Task to carry out:
Every entry below must be reproduced exactly.

Supplied data START

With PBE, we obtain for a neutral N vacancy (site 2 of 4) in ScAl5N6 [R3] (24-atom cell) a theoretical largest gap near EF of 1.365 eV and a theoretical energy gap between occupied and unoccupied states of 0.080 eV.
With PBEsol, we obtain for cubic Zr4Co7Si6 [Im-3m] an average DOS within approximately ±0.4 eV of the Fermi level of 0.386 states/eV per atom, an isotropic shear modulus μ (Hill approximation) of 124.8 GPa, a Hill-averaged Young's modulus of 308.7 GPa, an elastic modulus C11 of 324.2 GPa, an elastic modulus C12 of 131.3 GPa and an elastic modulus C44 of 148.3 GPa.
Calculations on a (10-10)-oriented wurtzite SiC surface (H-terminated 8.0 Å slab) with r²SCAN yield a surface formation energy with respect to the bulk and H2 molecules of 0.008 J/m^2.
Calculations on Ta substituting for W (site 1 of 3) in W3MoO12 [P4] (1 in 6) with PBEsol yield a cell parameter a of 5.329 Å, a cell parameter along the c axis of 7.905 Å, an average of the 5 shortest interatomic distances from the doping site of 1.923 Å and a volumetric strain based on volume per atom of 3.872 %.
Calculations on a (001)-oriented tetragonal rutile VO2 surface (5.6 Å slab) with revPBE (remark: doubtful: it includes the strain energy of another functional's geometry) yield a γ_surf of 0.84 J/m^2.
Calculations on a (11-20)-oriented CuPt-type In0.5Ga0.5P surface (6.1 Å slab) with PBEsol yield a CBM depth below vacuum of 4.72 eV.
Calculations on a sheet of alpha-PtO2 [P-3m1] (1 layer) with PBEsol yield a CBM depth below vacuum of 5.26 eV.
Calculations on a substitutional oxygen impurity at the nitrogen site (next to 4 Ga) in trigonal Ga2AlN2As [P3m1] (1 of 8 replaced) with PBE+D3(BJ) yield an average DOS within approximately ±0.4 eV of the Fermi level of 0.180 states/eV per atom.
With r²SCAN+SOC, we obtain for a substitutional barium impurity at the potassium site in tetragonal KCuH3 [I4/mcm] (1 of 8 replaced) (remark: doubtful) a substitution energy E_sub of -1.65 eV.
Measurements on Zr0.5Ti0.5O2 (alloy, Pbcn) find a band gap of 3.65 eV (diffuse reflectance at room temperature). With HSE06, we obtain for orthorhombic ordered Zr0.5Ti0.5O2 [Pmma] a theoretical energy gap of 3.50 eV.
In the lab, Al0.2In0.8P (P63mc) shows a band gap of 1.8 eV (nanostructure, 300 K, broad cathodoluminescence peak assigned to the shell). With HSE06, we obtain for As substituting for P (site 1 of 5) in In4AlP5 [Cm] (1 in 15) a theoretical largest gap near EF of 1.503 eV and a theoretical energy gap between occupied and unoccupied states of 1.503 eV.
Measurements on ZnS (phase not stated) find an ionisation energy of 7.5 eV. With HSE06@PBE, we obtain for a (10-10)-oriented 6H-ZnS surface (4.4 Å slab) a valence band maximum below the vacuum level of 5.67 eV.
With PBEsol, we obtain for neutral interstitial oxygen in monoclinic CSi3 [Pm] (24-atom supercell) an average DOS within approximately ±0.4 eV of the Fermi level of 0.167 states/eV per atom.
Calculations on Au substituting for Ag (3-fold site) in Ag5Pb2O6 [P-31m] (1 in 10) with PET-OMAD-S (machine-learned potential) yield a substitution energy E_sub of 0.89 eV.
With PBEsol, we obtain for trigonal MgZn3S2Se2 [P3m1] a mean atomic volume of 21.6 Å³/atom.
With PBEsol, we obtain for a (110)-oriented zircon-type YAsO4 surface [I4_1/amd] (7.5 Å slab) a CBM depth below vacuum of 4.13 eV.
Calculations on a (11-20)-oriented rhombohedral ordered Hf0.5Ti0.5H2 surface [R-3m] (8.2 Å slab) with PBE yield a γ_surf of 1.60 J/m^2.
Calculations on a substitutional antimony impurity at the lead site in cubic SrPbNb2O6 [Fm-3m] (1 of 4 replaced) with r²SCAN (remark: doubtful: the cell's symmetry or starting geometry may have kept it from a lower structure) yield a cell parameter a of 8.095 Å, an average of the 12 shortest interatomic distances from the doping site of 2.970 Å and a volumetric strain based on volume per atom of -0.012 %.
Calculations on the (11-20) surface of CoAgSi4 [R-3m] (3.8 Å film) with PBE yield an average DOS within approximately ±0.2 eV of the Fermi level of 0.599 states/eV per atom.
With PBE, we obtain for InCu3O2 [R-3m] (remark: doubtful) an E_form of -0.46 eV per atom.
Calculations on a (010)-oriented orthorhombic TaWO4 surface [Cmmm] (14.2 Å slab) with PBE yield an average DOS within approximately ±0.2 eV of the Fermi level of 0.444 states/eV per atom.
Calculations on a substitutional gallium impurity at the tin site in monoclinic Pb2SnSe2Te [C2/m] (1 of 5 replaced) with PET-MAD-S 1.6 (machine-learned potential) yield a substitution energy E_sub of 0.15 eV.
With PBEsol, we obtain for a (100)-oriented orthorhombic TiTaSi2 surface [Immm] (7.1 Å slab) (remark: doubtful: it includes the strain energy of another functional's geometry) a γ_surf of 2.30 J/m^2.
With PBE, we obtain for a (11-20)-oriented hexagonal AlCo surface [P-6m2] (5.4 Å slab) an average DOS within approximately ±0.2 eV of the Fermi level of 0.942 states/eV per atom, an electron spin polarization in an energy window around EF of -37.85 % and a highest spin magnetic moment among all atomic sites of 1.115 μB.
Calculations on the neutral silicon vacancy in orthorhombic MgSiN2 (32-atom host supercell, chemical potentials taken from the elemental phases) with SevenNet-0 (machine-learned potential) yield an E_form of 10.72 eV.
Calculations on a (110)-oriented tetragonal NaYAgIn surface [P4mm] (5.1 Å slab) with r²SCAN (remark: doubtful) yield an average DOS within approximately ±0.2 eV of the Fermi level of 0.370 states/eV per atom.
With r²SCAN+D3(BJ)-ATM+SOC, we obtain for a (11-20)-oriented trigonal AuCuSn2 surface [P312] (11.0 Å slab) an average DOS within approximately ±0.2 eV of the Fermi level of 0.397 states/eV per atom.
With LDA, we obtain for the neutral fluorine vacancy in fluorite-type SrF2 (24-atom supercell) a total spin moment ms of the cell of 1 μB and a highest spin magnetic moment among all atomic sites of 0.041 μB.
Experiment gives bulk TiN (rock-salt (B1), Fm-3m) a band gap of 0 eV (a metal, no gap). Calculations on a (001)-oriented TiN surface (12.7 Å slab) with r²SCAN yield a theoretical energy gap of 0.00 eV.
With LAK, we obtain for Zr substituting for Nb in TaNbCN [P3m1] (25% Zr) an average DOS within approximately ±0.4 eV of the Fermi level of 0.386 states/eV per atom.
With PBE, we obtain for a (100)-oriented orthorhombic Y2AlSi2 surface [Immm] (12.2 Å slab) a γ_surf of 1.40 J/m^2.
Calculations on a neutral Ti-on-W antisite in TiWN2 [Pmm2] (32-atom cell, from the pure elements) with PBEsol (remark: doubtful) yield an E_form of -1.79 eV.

Supplied data END

Answer space:
With PBE, we obtain for a neutral N vacancy (site 2 of 4) in ScAl5N6 [R3] (24-atom cell) a theoretical largest gap near EF of 1.365 eV and a theoretical energy gap between occupied and unoccupied states of 0.080 eV.
With PBEsol, we obtain for cubic Zr4Co7Si6 [Im-3m] an average DOS within approximately ±0.4 eV of the Fermi level of 0.386 states/eV per atom, an isotropic shear modulus μ (Hill approximation) of 124.8 GPa, a Hill-averaged Young's modulus of 308.7 GPa, an elastic modulus C11 of 324.2 GPa, an elastic modulus C12 of 131.3 GPa and an elastic modulus C44 of 148.3 GPa.
Calculations on a (10-10)-oriented wurtzite SiC surface (H-terminated 8.0 Å slab) with r²SCAN yield a surface formation energy with respect to the bulk and H2 molecules of 0.008 J/m^2.
Calculations on Ta substituting for W (site 1 of 3) in W3MoO12 [P4] (1 in 6) with PBEsol yield a cell parameter a of 5.329 Å, a cell parameter along the c axis of 7.905 Å, an average of the 5 shortest interatomic distances from the doping site of 1.923 Å and a volumetric strain based on volume per atom of 3.872 %.
Calculations on a (001)-oriented tetragonal rutile VO2 surface (5.6 Å slab) with revPBE (remark: doubtful: it includes the strain energy of another functional's geometry) yield a γ_surf of 0.84 J/m^2.
Calculations on a (11-20)-oriented CuPt-type In0.5Ga0.5P surface (6.1 Å slab) with PBEsol yield a CBM depth below vacuum of 4.72 eV.
Calculations on a sheet of alpha-PtO2 [P-3m1] (1 layer) with PBEsol yield a CBM depth below vacuum of 5.26 eV.
Calculations on a substitutional oxygen impurity at the nitrogen site (next to 4 Ga) in trigonal Ga2AlN2As [P3m1] (1 of 8 replaced) with PBE+D3(BJ) yield an average DOS within approximately ±0.4 eV of the Fermi level of 0.180 states/eV per atom.
With r²SCAN+SOC, we obtain for a substitutional barium impurity at the potassium site in tetragonal KCuH3 [I4/mcm] (1 of 8 replaced) (remark: doubtful) a substitution energy E_sub of -1.65 eV.
Measurements on Zr0.5Ti0.5O2 (alloy, Pbcn) find a band gap of 3.65 eV (diffuse reflectance at room temperature). With HSE06, we obtain for orthorhombic ordered Zr0.5Ti0.5O2 [Pmma] a theoretical energy gap of 3.50 eV.
In the lab, Al0.2In0.8P (P63mc) shows a band gap of 1.8 eV (nanostructure, 300 K, broad cathodoluminescence peak assigned to the shell). With HSE06, we obtain for As substituting for P (site 1 of 5) in In4AlP5 [Cm] (1 in 15) a theoretical largest gap near EF of 1.503 eV and a theoretical energy gap between occupied and unoccupied states of 1.503 eV.
Measurements on ZnS (phase not stated) find an ionisation energy of 7.5 eV. With HSE06@PBE, we obtain for a (10-10)-oriented 6H-ZnS surface (4.4 Å slab) a valence band maximum below the vacuum level of 5.67 eV.
With PBEsol, we obtain for neutral interstitial oxygen in monoclinic CSi3 [Pm] (24-atom supercell) an average DOS within approximately ±0.4 eV of the Fermi level of 0.167 states/eV per atom.
Calculations on Au substituting for Ag (3-fold site) in Ag5Pb2O6 [P-31m] (1 in 10) with PET-OMAD-S (machine-learned potential) yield a substitution energy E_sub of 0.89 eV.
With PBEsol, we obtain for trigonal MgZn3S2Se2 [P3m1] a mean atomic volume of 21.6 Å³/atom.
With PBEsol, we obtain for a (110)-oriented zircon-type YAsO4 surface [I4_1/amd] (7.5 Å slab) a CBM depth below vacuum of 4.13 eV.
Calculations on a (11-20)-oriented rhombohedral ordered Hf0.5Ti0.5H2 surface [R-3m] (8.2 Å slab) with PBE yield a γ_surf of 1.60 J/m^2.
Calculations on a substitutional antimony impurity at the lead site in cubic SrPbNb2O6 [Fm-3m] (1 of 4 replaced) with r²SCAN (remark: doubtful: the cell's symmetry or starting geometry may have kept it from a lower structure) yield a cell parameter a of 8.095 Å, an average of the 12 shortest interatomic distances from the doping site of 2.970 Å and a volumetric strain based on volume per atom of -0.012 %.
Calculations on the (11-20) surface of CoAgSi4 [R-3m] (3.8 Å film) with PBE yield an average DOS within approximately ±0.2 eV of the Fermi level of 0.599 states/eV per atom.
With PBE, we obtain for InCu3O2 [R-3m] (remark: doubtful) an E_form of -0.46 eV per atom.
Calculations on a (010)-oriented orthorhombic TaWO4 surface [Cmmm] (14.2 Å slab) with PBE yield an average DOS within approximately ±0.2 eV of the Fermi level of 0.444 states/eV per atom.
Calculations on a substitutional gallium impurity at the tin site in monoclinic Pb2SnSe2Te [C2/m] (1 of 5 replaced) with PET-MAD-S 1.6 (machine-learned potential) yield a substitution energy E_sub of 0.15 eV.
With PBEsol, we obtain for a (100)-oriented orthorhombic TiTaSi2 surface [Immm] (7.1 Å slab) (remark: doubtful: it includes the strain energy of another functional's geometry) a γ_surf of 2.30 J/m^2.
With PBE, we obtain for a (11-20)-oriented hexagonal AlCo surface [P-6m2] (5.4 Å slab) an average DOS within approximately ±0.2 eV of the Fermi level of 0.942 states/eV per atom, an electron spin polarization in an energy window around EF of -37.85 % and a highest spin magnetic moment among all atomic sites of 1.115 μB.
Calculations on the neutral silicon vacancy in orthorhombic MgSiN2 (32-atom host supercell, chemical potentials taken from the elemental phases) with SevenNet-0 (machine-learned potential) yield an E_form of 10.72 eV.
Calculations on a (110)-oriented tetragonal NaYAgIn surface [P4mm] (5.1 Å slab) with r²SCAN (remark: doubtful) yield an average DOS within approximately ±0.2 eV of the Fermi level of 0.370 states/eV per atom.
With r²SCAN+D3(BJ)-ATM+SOC, we obtain for a (11-20)-oriented trigonal AuCuSn2 surface [P312] (11.0 Å slab) an average DOS within approximately ±0.2 eV of the Fermi level of 0.397 states/eV per atom.
With LDA, we obtain for the neutral fluorine vacancy in fluorite-type SrF2 (24-atom supercell) a total spin moment ms of the cell of 1 μB and a highest spin magnetic moment among all atomic sites of 0.041 μB.
Experiment gives bulk TiN (rock-salt (B1), Fm-3m) a band gap of 0 eV (a metal, no gap). Calculations on a (001)-oriented TiN surface (12.7 Å slab) with r²SCAN yield a theoretical energy gap of 0.00 eV.
With LAK, we obtain for Zr substituting for Nb in TaNbCN [P3m1] (25% Zr) an average DOS within approximately ±0.4 eV of the Fermi level of 0.386 states/eV per atom.
With PBE, we obtain for a (100)-oriented orthorhombic Y2AlSi2 surface [Immm] (12.2 Å slab) a γ_surf of 1.40 J/m^2.
Calculations on a neutral Ti-on-W antisite in TiWN2 [Pmm2] (32-atom cell, from the pure elements) with PBEsol (remark: doubtful) yield an E_form of -1.79 eV.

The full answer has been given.